Route Climbed: South Ridge Date Climbed: September 9, 2002
Woke up at 330am, left the TH at 5am (got 15 minutes up the trail and I forgot my sunglasses)
weather was iffy, and we did not see the top of black until later that day
Once at wing lake we headed for the NE ridge and walked the glacier and then 4th class rock to the ridge
The 1st part of the route was covered in snow and ice, and then the last mid 5th class pitches said they were on the north side, and that was 800 feet higher so we assumed it would be snow and ice covered as well. We took the option of backing off the route and climbing it next spring/summer.
Then we thought, hey, let's climb the south gully walk up route!
so we went back down to the lake, traversed over towards the route and up to the col.
From there it is simple class 2/3 up to the last move below the summit which is class 4 and kind of exposed.
The summit was gained and we hung out for half an hour as the clouds started to break up and reveal some summits close by like Goode, Buckner, Logan, Forbidden, etc.
The rest of the day was clear and blue skies.

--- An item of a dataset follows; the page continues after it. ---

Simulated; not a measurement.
{"formula": "Y4Al2P", "space_group": "C2/m", "property": "Bader charges", "method": {"name": "r²SCAN, with Bader's analysis of the density", "program": "our DFT code", "known_error": "In our tests on over 100 crystals, our DFT code's and VASP's mean charges of an element differed by 0.01 e in the median, and by about 0.3 e at most, in perchlorates, where our DFT code's match a calculation with all the electrons."}, "notes": ["A Bader charge is not an oxidation state: in a salt it's usually smaller, and in an alloy it also counts how the atoms share the space.", "Our own script averages the atoms' charges, and gives any maximum of the density on a bond between two like atoms of a non-metal or metalloid to those atoms.", "Electrons between the atoms, as in an electride, count as an atom's unless the density has a maximum there."], "caution": "The crystal's structure or ground state is in some doubt; see the notes after the results.", "values": {"mean_charges_e": {"Y": 1.47, "Al": -1.85, "P": -2.19}, "mean_basin_volumes_Å3": {"Y": 19.2, "Al": 37.0, "P": 31.4}}, "structure": {"cell": {"a": 12.103, "b": 4.152, "c": 8.711, "beta": 123.58}, "sites": [["Y", "4i", 0.0884, 0, 0.3667], ["Y", "4i", 0.3261, 0, 0.9178], ["Al", "4i", 0.3786, 0, 0.3431], ["P", "2a", 0, 0, 0]], "relaxed_in": "r²SCAN", "starting_structure": "a calculated one from the Alexandria database"}, "ground_state": {"method": "r²SCAN", "program": "our DFT code", "energy_above_hull_meV_per_atom": 66, "magnetic_order": "ferromagnetic", "kind_of_order_is_decided_in_this_method": false}, "notes_on_the_results": {"notes": ["The remaining notes are on the crystal's structure and ground state.", "The magnetic order is undecided, since a rougher run with opposed spins, which are slight within the atomic spheres, ended near or below parallel spins and wasn't followed up. DFT often gives a metal weak moments that the real one lacks, so this one's may not be real."]}, "run_times": {"this_property": ["Our DFT code, r²SCAN single point with Bader charges, 2 runs (7 atoms, 480 k-points, spin-polarised): 24 to 36 s each on 16 vCPUs (AMD EPYC)."]}}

The way back was not fun, losing 500 feet, and then gaining 500 feet to heather pass.
Made it in 12 hours car to car after doing 1.5 routes on Black Mountain
Route Climbed: South Slope Date Climbed: September 1994
"The perfect alpine scrambler's peak" is right! I would give this mountain a tie with Mt. Daniel for best scramble in the Cascades! I climbed it with a partner in 94, as a very long day trip. I have always planned on going back to do it as a 2 day trip with a camp at Wing Lake.